Document Type: Research Paper
Department of English language and Literature, Vali-e-Asr University of Rafsanjan, Iran
Department of English Language and Literature, Vali-e-Asr University of Rafsanjan, Iran
Grounded on Hofstede's (1986) dichotomous model of collectivism/individualism, this study explored Iranian English as a foreign language (EFL) teachers' cultural identity. A sequential mixed methods procedure was adopted to examine their cultural orientation and the impact of length of experience on their degree of propensity to absorb the target language culture. A total of 120 female and male teachers of private English institutes with varying years of teaching record contributed to this research.
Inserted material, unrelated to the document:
Simulation summary

In4AlP2Sb3 (R3m), +2.25% biaxial strain in the (0001) plane, other dimensions held by MACE-MPA-0 (machine-learned potential) => energy relative to the unstrained cell 10.21 meV/atom, mean in-plane stress, positive in tension 2.276 GPa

Hofstede's Cultural Dimensions model was developed into a Likert-scale questionnaire, along with a number of complementary demographic questions. To gain a deeper understanding of the teachers' standpoints, six of the teachers were randomly selected to participate, and elaborate on their responses, in a semi-structured interview. The analysis of the findings revealed that Iranian EFL teachers were primarily identified as being individualist, irrespective of the span of their professional experience. The finding tends to contradict Hofstede's survey where Iranians had been identified as collectivists as a whole. Even though career length did not statistically disclose their degree of cultural affiliation, teachers' responses at the interview revealed some underlying trends accounting for their identity shifts. It seems to be the case that exposure to and contact with the English language covertly transformed non-native teachers' cultural identity over time. By extension, it may well be that foreign language teachers apart from their indigenous cultural persuasions, seem to grow into the target culture they are exposed to, without even being physically present in the target community environment.